Happy Birthday, Millie Small! - Pioneer paved the way for women, Bob Marley
Millicent Dolly May Small, the girl who made the world stop, look, and listen with her massive hit song, My Boy Lollipop, would have celebrated her birthday today. Interestingly, ‘official’ sources record her as being born on October 6, 1946, in Vere, Clarendon, Jamaica. However, in an October 2017 interview with The Gleaner, Millie Small gave her age as 70, meaning that she would have been born in 1947, one year after the ‘official’ date.
In reality, a year, more or less, isn’t of much significance when compared with the impact of Millie Small. Hailed as the Caribbean’s first international recording star, and its most successful female performer, her 1964 recording of My Boy Lollipop took her, as well as Island Records label and Jamaican music, on a fantastic journey when after its release, it reached number two in both the UK Singles Chart and the US Billboard Hot 100. It also topped the chart in Australia, and according to historical data, My Boy Lollipop initially sold over 600,000 copies in the United Kingdom. Including singles sales, album usage, and compilation inclusions, the song has since sold more than seven million copies worldwide, and Millie Small appeared on British TV shows, including the coveted Top of the Pops.

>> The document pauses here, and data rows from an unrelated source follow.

Relaxed structures: Cr3HfTi2N6

In Cr3HfTi2N6, one Cr atom in 12 (site 1 of 3) was replaced by Mn or Ni. All runs used one cell of 48 atoms, in which the atoms and the lattice relaxed.

Cr3HfTi2N6 (P3m1), spin-polarized, relaxed in r2SCAN:
{"group": "P3m1", "cell": {"a": 3.033, "c": 14.473}, "sites": [["Cr", "1a", 0, 0, 0.0045], ["Cr", "1a", 0, 0, 0.4968], ["Cr", "1b", "1/3", "2/3", 0.6617], ["Hf", "1c", "2/3", "1/3", 0.8328], ["N", "1a", 0, 0, 0.2511], ["N", "1a", 0, 0, 0.7424], ["N", "1b", "1/3", "2/3", 0.4193], ["N", "1b", "1/3", "2/3", 0.9241], ["N", "1c", "2/3", "1/3", 0.0827], ["N", "1c", "2/3", "1/3", 0.5816], ["Ti", "1b", "1/3", "2/3", 0.1701], ["Ti", "1c", "2/3", "1/3", 0.3328]]}

Cr3HfTi2N6 (P3m1), spin-polarized, relaxed in PBEsol:
{"group": "P3m1", "cell": {"a": 3.018, "c": 14.044}, "sites": [["Cr", "1a", 0, 0, 0.0077], ["Cr", "1a", 0, 0, 0.4944], ["Cr", "1c", "2/3", "1/3", 0.6617], ["Hf", "1b", "1/3", "2/3", 0.8318], ["N", "1a", 0, 0, 0.2516], ["N", "1a", 0, 0, 0.7386], ["N", "1b", "1/3", "2/3", 0.0821], ["N", "1b", "1/3", "2/3", 0.5797], ["N", "1c", "2/3", "1/3", 0.4221], ["N", "1c", "2/3", "1/3", 0.9258], ["Ti", "1b", "1/3", "2/3", 0.3406], ["Ti", "1c", "2/3", "1/3", 0.1638]]}

Cr3HfTi2N6 (P3m1), spin-polarized, relaxed in HSE06:
{"group": "P3m1", "cell": {"a": 3.021, "c": 14.483}, "sites": [["Cr", "1a", 0, 0, 0.6615], ["Cr", "1b", "1/3", "2/3", 0.0055], ["Cr", "1b", "1/3", "2/3", 0.4965], ["Hf", "1c", "2/3", "1/3", 0.8329], ["N", "1a", 0, 0, 0.419], ["N", "1a", 0, 0, 0.9246], ["N", "1b", "1/3", "2/3", 0.2512], ["N", "1b", "1/3", "2/3", 0.7415], ["N", "1c", "2/3", "1/3", 0.0832], ["N", "1c", "2/3", "1/3", 0.5811], ["Ti", "1a", 0, 0, 0.1726], ["Ti", "1c", "2/3", "1/3", 0.3303]]}

Mn substituting for Cr (site 1 of 3) in Cr3HfTi2N6 (P3m1), 1 in 12, spin-polarized, relaxed in r2SCAN:
{"group": "P3m1", "cell": {"a": 6.077, "c": 14.515}, "sites": [["Cr", "1a", 0, 0, 0.5031], ["Cr", "1b", "1/3", "2/3", 0.3386], ["Cr", "3d", 0, 0.5, 0.503], ["Cr", "3d", 0.3329, 0.1665, 0.3387], ["Cr", "3d", 0.5002, 0.0003, 0.9958], ["Hf", "1c", "2/3", "1/3", 0.1708], ["Hf", "3d", 0.1664, 0.3327, 0.1674], ["Mn", "1a", 0, 0, 0.9933], ["N", "1a", 0, 0, 0.2582], ["N", "1a", 0, 0, 0.7482], ["N", "1b", "1/3", "2/3", 0.0765], ["N", "1b", "1/3", "2/3", 0.5803], ["N", "1c", "2/3", "1/3", 0.4188], ["N", "1c", "2/3", "1/3", 0.9173], ["N", "3d", 0.0026, 0.5013, 0.2591], ["N", "3d", 0.1662, 0.3324, 0.4191], ["N", "3d", 0.1727, 0.3454, 0.9133], ["N", "3d", 0.3334, 0.1667, 0.5803], ["N", "3d", 0.3413, 0.1706, 0.08], ["N", "3d", 0.5008, 0.0016, 0.7474], ["Ti", "1b", "1/3", "2/3", 0.8297], ["Ti", "1c", "2/3", "1/3", 0.6658], ["Ti", "3d", 0.1661, 0.3322, 0.6664], ["Ti", "3d", 0.3323, 0.1661, 0.8293]]}

Mn substituting for Cr (site 1 of 3) in Cr3HfTi2N6 (P3m1), 1 in 12, spin-polarized, relaxed in PBEsol:
{"group": "P3m1", "cell": {"a": 6.028, "c": 14.054}, "sites": [["Cr", "1a", 0, 0, 0.5046], ["Cr", "1b", "1/3", "2/3", 0.3377], ["Cr", "3d", 0.0002, 0.5001, 0.5052], ["Cr", "3d", 0.3332, 0.1666, 0.3381], ["Cr", "3d", 0.5001, 0.0001, 0.9932], ["Hf", "1c", "2/3", "1/3", 0.1684], ["Hf", "3d", 0.1666, 0.3331, 0.1676], ["Mn", "1a", 0, 0, 0.9932], ["N", "1a", 0, 0, 0.2611], ["N", "1a", 0, 0, 0.7489], ["N", "1b", "1/3", "2/3", 0.0738], ["N", "1b", "1/3", "2/3", 0.5778], ["N", "1c", "2/3", "1/3", 0.4202], ["N", "1c", "2/3", "1/3", 0.9182], ["N", "3d", 0.0002, 0.5001, 0.7488], ["N", "3d", 0.1664, 0.3328, 0.9185], ["N", "3d", 0.1669, 0.3337, 0.4199], ["N", "3d", 0.333, 0.1665, 0.0735], ["N", "3d", 0.3333, 0.1667, 0.578], ["N", "3d", 0.5002, 0.0003, 0.261], ["Ti", "1b", "1/3", "2/3", 0.833], ["Ti", "1c", "2/3", "1/3", 0.6613], ["Ti", "3d", 0.1669, 0.3338, 0.6598], ["Ti", "3d", 0.3326, 0.1663, 0.8368]]}

Ni substituting for Cr (site 1 of 3) in Cr3HfTi2N6 (P3m1), 1 in 12, spin-polarized, relaxed in r2SCAN:
{"group": "P3m1", "cell": {"a": 6.068, "c": 14.485}, "sites": [["Cr", "1a", 0, 0, 0.5033], ["Cr", "1b", "1/3", "2/3", 0.3379], ["Cr", "3d", 0, 0.5, 0.503], ["Cr", "3d", 0.333, 0.1665, 0.3382], ["Cr", "3d", 0.5, 0, 0.9961], ["Hf", "1c", "2/3", "1/3", 0.1707], ["Hf", "3d", 0.1664, 0.3328, 0.1669], ["N", "1a", 0, 0, 0.2578], ["N", "1a", 0, 0, 0.7488], ["N", "1b", "1/3", "2/3", 0.0759], ["N", "1b", "1/3", "2/3", 0.5806], ["N", "1c", "2/3", "1/3", 0.4187], ["N", "1c", "2/3", "1/3", 0.9177], ["N", "3d", 0.0017, 0.5009, 0.2583], ["N", "3d", 0.1665, 0.333, 0.4187], ["N", "3d", 0.1708, 0.3416, 0.9148], ["N", "3d", 0.3335, 0.1667, 0.5804], ["N", "3d", 0.3382, 0.1691, 0.0784], ["N", "3d", 0.5009, 0.0018, 0.7485], ["Ni", "1a", 0, 0, 0.9929], ["Ti", "1b", "1/3", "2/3", 0.8276], ["Ti", "1c", "2/3", "1/3", 0.6665], ["Ti", "3d", 0.1665, 0.3329, 0.6671], ["Ti", "3d", 0.3321, 0.166, 0.8303]]}

Ni substituting for Cr (site 1 of 3) in Cr3HfTi2N6 (P3m1), 1 in 12, spin-polarized, relaxed in PBEsol:
{"group": "P3m1", "cell": {"a": 6.042, "c": 14.043}, "sites": [["Cr", "1a", 0, 0, 0.505], ["Cr", "1b", "1/3", "2/3", 0.3381], ["Cr", "3d", 0.0001, 0.5001, 0.5053], ["Cr", "3d", 0.3328, 0.1664, 0.3377], ["Cr", "3d", 0.5002, 0.0004, 0.9911], ["Hf", "1c", "2/3", "1/3", 0.1727], ["Hf", "3d", 0.1663, 0.3326, 0.1668], ["N", "1a", 0, 0, 0.2611], ["N", "1a", 0, 0, 0.7487], ["N", "1b", "1/3", "2/3", 0.0737], ["N", "1b", "1/3", "2/3", 0.5776], ["N", "1c", "2/3", "1/3", 0.4206], ["N", "1c", "2/3", "1/3", 0.918], ["N", "3d", 0.0035, 0.5017, 0.2621], ["N", "3d", 0.1661, 0.3322, 0.4207], ["N", "3d", 0.1694, 0.3387, 0.9156], ["N", "3d", 0.3333, 0.1666, 0.5779], ["N", "3d", 0.3433, 0.1717, 0.0767], ["N", "3d", 0.5007, 0.0014, 0.7478], ["Ni", "1a", 0, 0, 0.9982], ["Ti", "1b", "1/3", "2/3", 0.832], ["Ti", "1c", "2/3", "1/3", 0.6603], ["Ti", "3d", 0.1668, 0.3337, 0.6594], ["Ti", "3d", 0.3325, 0.1663, 0.8369]]}

Ni substituting for Cr (site 1 of 3) in Cr3HfTi2N6 (P3m1), 1 in 12, spin-polarized, relaxed in HSE06:
{"group": "P3m1", "cell": {"a": 6.043, "c": 14.501}, "sites": [["Cr", "1a", 0, 0, 0.5036], ["Cr", "1b", "1/3", "2/3", 0.3383], ["Cr", "3d", 0.0001, 0.5, 0.5031], ["Cr", "3d", 0.0001, 0.5001, 0.9952], ["Cr", "3d", 0.3329, 0.1665, 0.3386], ["Hf", "1c", "2/3", "1/3", 0.1703], ["Hf", "3d", 0.1664, 0.3328, 0.1669], ["N", "1a", 0, 0, 0.2588], ["N", "1a", 0, 0, 0.7487], ["N", "1b", "1/3", "2/3", 0.0753], ["N", "1b", "1/3", "2/3", 0.5811], ["N", "1c", "2/3", "1/3", 0.4192], ["N", "1c", "2/3", "1/3", 0.9169], ["N", "3d", 0.0016, 0.5008, 0.2591], ["N", "3d", 0.1665, 0.3331, 0.4193], ["N", "3d", 0.1713, 0.3426, 0.9137], ["N", "3d", 0.3339, 0.1669, 0.581], ["N", "3d", 0.3387, 0.1693, 0.0779], ["N", "3d", 0.5011, 0.0022, 0.7484], ["Ni", "1a", 0, 0, 0.9922], ["Ti", "1b", "1/3", "2/3", 0.8264], ["Ti", "1c", "2/3", "1/3", 0.6676], ["Ti", "3d", 0.1663, 0.3325, 0.669], ["Ti", "3d", 0.3309, 0.1654, 0.8283]]}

Music analyst Clyde McKenzie, while lauding Millie Small as a pioneering figure, pointed out that like others who have blazed trails, she may not necessarily have been aware of what would have become her eventual legacy.

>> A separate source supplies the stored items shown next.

Relaxed structures from a DFT study of the step HfCl4 → HfCl3* + Cl* on bare GaAs(110)

They can include metastable forms, forms that only their symmetry keeps from distorting, and reference structures, such as a clean host or a free molecule. Many lattices were held, and may come from another functional. Learned potentials proposed many of the starting structures, and made any amorphous part.

A slab (30 As, 4 Cl, 30 Ga and 1 Hf atoms), relaxed in r2SCAN+rVV10 with the first 24 atoms held:
65
Lattice="11.9803 0 0 0 11.2952 0 0 0 22" pbc="T T F"
As 1.997 1.584 4.75
As 5.99 1.583 4.75
As 9.984 1.584 4.75
As 1.997 7.231 4.75
As 5.99 7.231 4.75
As 9.984 7.231 4.75
Ga 0 0.397 5.421
Ga 3.993 0.396 5.421
Ga 7.987 0.396 5.421
Ga 0 6.044 5.421
Ga 3.993 6.044 5.421
Ga 7.987 6.044 5.421
Ga 1.996 2.787 6.909
Ga 5.99 2.787 6.909
Ga 9.984 2.787 6.909
Ga 1.997 8.434 6.908
Ga 5.99 8.434 6.909
Ga 9.984 8.434 6.908
As 0 4.211 6.989
As 3.993 4.21 6.989
As 7.987 4.21 6.989
As 0 9.858 6.988
As 3.993 9.858 6.988
As 7.987 9.858 6.988
Ga 3.997 0 8.985
Ga 11.977 0.005 8.981
As 1.997 1.436 8.991
As 5.995 1.428 8.982
As 9.978 1.43 8.978
Ga 4.015 5.632 9.002
Ga 7.979 5.635 8.991
Ga 11.972 5.644 8.985
As 2.004 7.058 8.965
As 5.992 7.08 8.982
As 9.977 7.071 8.984
Ga 7.987 11.284 8.989
Ga 2.002 8.524 10.931
As 0.004 4.171 10.96
As 4.005 4.224 10.991
As 7.975 4.193 10.985
As 7.975 9.844 10.985
As 4.022 9.873 10.989
As 11.956 9.869 10.971
Ga 2.037 2.769 11.088
Ga 5.971 2.76 11.071
Ga 9.966 2.761 11.064
Ga 5.988 8.394 11.076
Ga 9.972 8.427 11.05
Ga 11.817 5.965 12.534
Ga 0.004 0.362 12.608
Ga 3.984 0.373 12.625
Ga 7.979 0.384 12.557
Ga 7.947 6.014 12.564
As 2.016 7.027 12.921
Ga 4.19 5.667 12.95
As 1.986 1.594 13.24
As 5.997 1.579 13.243
As 9.976 1.578 13.223
As 9.932 7.232 13.242
As 6.009 7.251 13.243
Cl 3.939 4.497 14.789
Cl 0.026 9.932 14.938
Hf 1.89 8.538 15.02
Cl 3.814 9.835 15.03
Cl 1.763 7.162 16.838

A slab (30 As, 4 Cl, 30 Ga and 1 Hf atoms), relaxed in rev-vdW-DF2 with the first 24 atoms held:
65
Lattice="11.9803 0 0 0 11.2952 0 0 0 22" pbc="T T F"
As 1.997 1.584 4.75
As 5.99 1.583 4.75
As 9.984 1.584 4.75
As 1.997 7.231 4.75
As 5.99 7.231 4.75
As 9.984 7.231 4.75
Ga 0 0.397 5.421
Ga 3.993 0.396 5.421
Ga 7.987 0.396 5.421
Ga 0 6.044 5.421
Ga 3.993 6.044 5.421
Ga 7.987 6.044 5.421
Ga 1.996 2.787 6.909
Ga 5.99 2.787 6.909
Ga 9.984 2.787 6.909
Ga 1.997 8.434 6.908
Ga 5.99 8.434 6.909
Ga 9.984 8.434 6.908
As 0 4.211 6.989
As 3.993 4.21 6.989
As 7.987 4.21 6.989
As 0 9.858 6.988
As 3.993 9.858 6.988
As 7.987 9.858 6.988
Ga 11.977 0.002 9.014
As 5.998 1.44 9.02
As 9.975 1.442 9.016
As 1.998 1.451 9.031
Ga 4.015 5.625 9.038
Ga 7.978 5.627 9.028
Ga 11.97 5.641 9.018
As 2.005 7.07 9.003
As 5.993 7.091 9.019
As 9.975 7.083 9.021
Ga 3.997 11.293 9.02
Ga 7.988 11.274 9.025
As 0.003 4.174 11.017
Ga 2.006 8.517 11.014
As 11.956 9.88 11.039
Ga 9.965 2.746 11.145
As 4.01 4.233 11.06
As 7.973 4.2 11.051
Ga 9.977 8.413 11.13
As 7.976 9.849 11.05
As 4.03 9.89 11.059
Ga 5.972 2.743 11.153
Ga 2.042 2.76 11.171
Ga 5.989 8.377 11.157
Ga 0.011 0.377 12.709
Ga 3.992 0.387 12.741
Ga 7.982 0.379 12.676
Ga 7.944 6.014 12.682
Ga 11.801 5.951 12.651
As 2.013 7.034 13.041
Ga 4.192 5.67 13.054
As 1.989 1.632 13.379
As 6.008 1.612 13.384
As 9.979 1.607 13.357
As 6.003 7.283 13.376
As 9.927 7.263 13.378
Cl 3.956 4.435 14.881
Cl 0.019 9.908 15.09
Hf 1.89 8.514 15.171
Cl 3.83 9.803 15.178
Cl 1.772 7.079 16.959

A slab (30 As, 4 Cl, 30 Ga and 1 Hf atoms), relaxed in PBEsol with the first 24 atoms held:
65
Lattice="11.9803 0 0 0 11.2952 0 0 0 22" pbc="T T F"
As 1.997 1.584 4.75
As 5.99 1.583 4.75
As 9.984 1.584 4.75
As 1.997 7.231 4.75
As 5.99 7.231 4.75
As 9.984 7.231 4.75
Ga 0 0.397 5.421
Ga 3.993 0.396 5.421
Ga 7.987 0.396 5.421
Ga 0 6.044 5.421
Ga 3.993 6.044 5.421
Ga 7.987 6.044 5.421
Ga 1.996 2.787 6.909
Ga 5.99 2.787 6.909
Ga 9.984 2.787 6.909
Ga 1.997 8.434 6.908
Ga 5.99 8.434 6.909
Ga 9.984 8.434 6.908
As 0 4.211 6.989
As 3.993 4.21 6.989
As 7.987 4.21 6.989
As 0 9.858 6.988
As 3.993 9.858 6.988
As 7.987 9.858 6.988
Ga 3.998 0.006 8.988
Ga 11.978 0.013 8.981
As 1.998 1.445 8.996
As 5.997 1.435 8.987
As 9.977 1.437 8.983
Ga 4.014 5.634 9.004
Ga 7.979 5.636 8.997
Ga 11.971 5.649 8.986
As 2.005 7.062 8.968
As 5.992 7.083 8.984
As 9.976 7.077 8.987
Ga 7.987 11.286 8.993
Ga 2.007 8.524 10.942
As 0.007 4.173 10.962
As 4.007 4.232 10.998
As 7.977 4.198 10.996
As 7.976 9.846 10.991
As 4.029 9.879 10.995
As 11.963 9.877 10.975
Ga 2.044 2.771 11.098
Ga 5.97 2.762 11.079
Ga 9.969 2.762 11.073
Ga 5.99 8.389 11.083
Ga 9.98 8.433 11.054
Ga 7.98 0.403 12.549
Ga 11.806 5.981 12.527
Ga 0.012 0.377 12.611
Ga 3.99 0.387 12.631
Ga 7.951 6.041 12.561
As 2.019 7.026 12.937
Ga 4.198 5.673 12.961
As 9.978 1.591 13.24
As 1.992 1.616 13.263
As 6.002 1.6 13.263
As 6.01 7.27 13.265
As 9.934 7.262 13.258
Cl 3.956 4.468 14.778
Cl 0.021 9.948 14.915
Hf 1.886 8.565 15.011
Cl 3.81 9.851 14.992
Cl 1.777 7.215 16.846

“Even if Millie was not militant in terms of advocacy of women’s rights, she paved the way for a number of other women who came after her and did well, also in Britain, in those early days,” he told The Gleaner.
He added that not only did she break new ground in Britain, she also was important on a global scale. “Here was a young, black woman creating music with international appeal. That was hugely significant. Millie didn’t have a long career, but it was powerful. Chris Blackwell [Island Records founder] will tell you that she changed the complexion of Island Records, which, prior to her success, was a small label,” McKenzie added.
The first major hit for Island Records, which would eventually sign Bob Marley and the Wailers, McKenzie pointed out that Millie Small’s success paved the way for Bob Marley. “It wasn’t only the females acts whose careers Millie Small had an impact on. My Boy Lollipop created the platform for everything that Island Records did subsequently,” was McKenzie’s assessment. It is said that she was the first artiste to have a hit that was recorded in the bluebeat style, a music genre that was a direct ancestor of reggae and was billed as “The Blue Beat Girl” on the single’s label in the US.
EARLY START IN INDUSTRY
Millie Small was only 12 years old when she was exposed to the “university” called the Vere Johns Opportunity Hour talent show at the Palladium Theatre in Montego Bay, where she won the second prize of 30 shillings. She subsequently travelled to Kingston to stay with relatives, and later met Chris Blackwell, who was “impressed with what he saw coming from Small and believed that she was ideal for what he was about”. According to her bio, a teenage Millie Small was taken to England in 1963, and Blackwell was made her official guardian. “When Mr Blackwell wrote to my parents and they said yes, I just went away and sat by myself. I’d always dreamed about going to Britain, but when it happened, I could not believe it. People told me not to go, but I didn’t listen. I listened to my mother,” she is quoted in an interview.
She later said, “I hadn’t planned on being a star, but I always wanted to be a singer, and I felt like it was my destiny to go to England.”
The National Library of Jamaica biography of Millie Small notes that My Boy Lollipop is still regarded as one of the all-time biggest-selling reggae or ska discs, and the song still continues to be played every day across the United States, in every state, on CBS FM radio. It held the number-three spot for the greatest all-time hit single for 1964. Numbers one and two were the Beatles and Rolling Stones, respectively.
Her absence from the music scene for more than 50 years, and her refusal to appear in stage shows, made Millie Small something of an enigma. Her death on May 5, 2020, in London, reportedly from a stroke, resulted in an overwhelming outpouring of tributes from fans across the globe. Chris Blackwell remembered her as “a sweet person” with a “great sense of humour”.